BNY Mellon makes its money by managing $26.3 trillion in assets under custody. That’s a bigger number, I think, than is humanly possible to comprehend, but here’s a start: it’s about $4,000 per human being on the planet, or $85,000 per American, or $235,000 per US household, or five times the market capitalization of the S&P 500. It’s a truly insane amount of money. These aren’t BNY’s assets, of course — they all belong to someone else. But BNY looks after them, and reliably looking after that quantity of assets is an incredibly important and stressful and difficult and expensive thing to do.
Now if you have $26 trillion in assets under custody, and you can lend them out at a very modest interest rate, you can make a lot of money. But interest rates have been at zero for three years now, and show no sign of rising any time soon — BNY Mellon, and its custodial rival State Street, are among the biggest losers when it comes to the Fed’s zero interest rate policy.

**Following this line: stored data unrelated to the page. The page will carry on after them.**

Calculated properties

When a neutral vacancy on the iron sublattice in Fe7Co (space group No. 229) (Fe-rich) is calculated with r2SCAN, the defect formation energy is 1.86 eV.

We ran r2SCAN+rVV10 on a neutral vacancy on the silver sublattice in AgCdAlTe3 (space group No. 8) (Ag-rich) and found that its defect formation energy is 0.28 eV.

When a neutral Al vacancy in Al8SbAs7 (space group F-43m) (Al-rich) is calculated with r2SCAN, the defect formation energy is 3.71 eV.

We ran r2SCAN on a neutral vacancy on the oxygen sublattice in BaNdInO4 (space group No. 14) (O-rich) and found that its defect formation energy is 4.52 eV.

We ran r2SCAN+rVV10 on a neutral vacancy on the copper sublattice in CuHg2AlTe4 (space group No. 31) (Cu-rich) and found that its defect formation energy is 0.18 eV.

We ran r2SCAN on a neutral vacancy on the oxygen sublattice in NiGeO3 (space group No. 148) (O-rich) and found that its defect formation energy is 4.77 eV.

When a neutral In vacancy in ZnInAsSe (space group R3m) (In-rich) is calculated with r2SCAN+rVV10, the defect formation energy is 3.46 eV.

We ran r2SCAN+rVV10 on a neutral vacancy on the oxygen sublattice in scheelite-type ScVO4 (space group No. 88) (O-rich) and found that its defect formation energy is 4.12 eV.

Personally, I've always been annoyed/jealous of the asset holding and transaction data the custodians have and are now using to trade for their own account. The DoJ should get them to disclose it at some level and force them only to trade on the disclosed data (or something functionally equivalent). What custodians are doing now should (but doesn't currently) count as trading on material inside information. Is Dodd-Frank as implemented going to change this? I have no idea, but I suspect not.